-- Task directions --
Each line from the start of the records through the line containing "surface, 11.0 Å" is to be transcribed exactly, and no other line is to be included.

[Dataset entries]
________________
Simulation summary

Crystal	Space group	System	Method	Remark	Result	measured
Pt2Ni5Ga2	C2/m	(001) surface, 11.0 Å film	DFT (PBEsol)	-	work function 5.12 eV	-
wolframite-type MgMoO4	-	(110) surface, t_film = 10.9 Å	HSE06 hybrid DFT	-	calculated band gap 4.27 eV	bulk MgMoO4 (C2/m): band gap = 4.97 eV (single crystal, optical absorption edge)
Hf3Rh2NiGa3	P-62m	(10-10) surface, 12.3 Å film	PET-OMat-S (machine-learned potential)	-	surface energy 1.81 J/m²	-
Ti3Co5B2	No. 127	neutral cobalt on the boron site (Co_B), 40 atoms per supercell, pure elements as reference	r2SCAN meta-GGA	doubtful	formation energy 2.16 eV	-
CoNiCu6	No. 156	(11-20) surface, t_film = 3.7 Å	DFT (PBEsol)	-	density of states within about 0.2 eV of the Fermi level 0.653 states/eV per atom; spin polarisation near the Fermi level -49.50 %; largest spin moment on one atom 1.904 μB	-
ordered Ta0.8Nb0.2Mo	No. 123	(110) surface, t_film = 9.0 Å	r2SCAN meta-GGA	-	surface energy 2.84 J/m²	-
Ni5Ga2Sb	No. 139	neutral antimony on the gallium site (Sb_Ga), 32-atom host supercell	r²SCAN+SOC	-	density of states within about 0.4 eV of the Fermi level 0.509 states/eV per atom	-
Ti5Te4	I4/m	Mn substituting for Ti (12-fold site), 10% Mn	N12	doubtful	net spin moment of the cell 1.54 μB	-
CrCo4Ga3	No. 123	gallium-site tin (Sn_Ga) (14-fold site), x_Sn = 8.33%	DFT (PBEsol)	doubtful: the average over energy may be far from the value at the Fermi level itself, and can even change the other way	spin polarisation near the Fermi level 40.42 %	-
ZrCuGe	No. 62	-	HSE06 hybrid DFT	-	density of states within about 0.4 eV of the Fermi level 0.324 states/eV per atom	-
MgCd2SSe2	P3m1	(11-20) surface, 7.8 Å film	r2SCAN meta-GGA	-	ionization energy 5.95 eV	-
Nb2Mo2AlC3	P63/mmc	-	r2SCAN meta-GGA	-	lattice constant a 3.120 Å; lattice constant c 23.67 Å	-
ordered Sn0.125Si0.875	No. 10	silicon-site aluminum (Al_Si) (site 5 of 7), substituted fraction x = 1/28	vdW-DF-cx	-	calculated gap between filled and empty levels 0.000 eV	-
MoCu	No. 123	(101) surface, t_film = 8.7 Å	SCAN+rVV10	-	work function 5.07 eV	-
Hg3As2Cl2	No. 2	neutral vacant chlorine site (Va_Cl), 35-atom host supercell	DD-r²SCANH	doubtful	calculated widest gap near the Fermi level 1.226 eV	-
BeZnCd2SeTe3	No. 8	-	r2SCAN meta-GGA	-	bulk modulus 48 GPa	-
________________
-- Answer to the exercise --
Simulation summary

Crystal	Space group	System	Method	Remark	Result	measured
Pt2Ni5Ga2	C2/m	(001) surface, 11.0 Å film	DFT (PBEsol)	-	work function 5.12 eV	-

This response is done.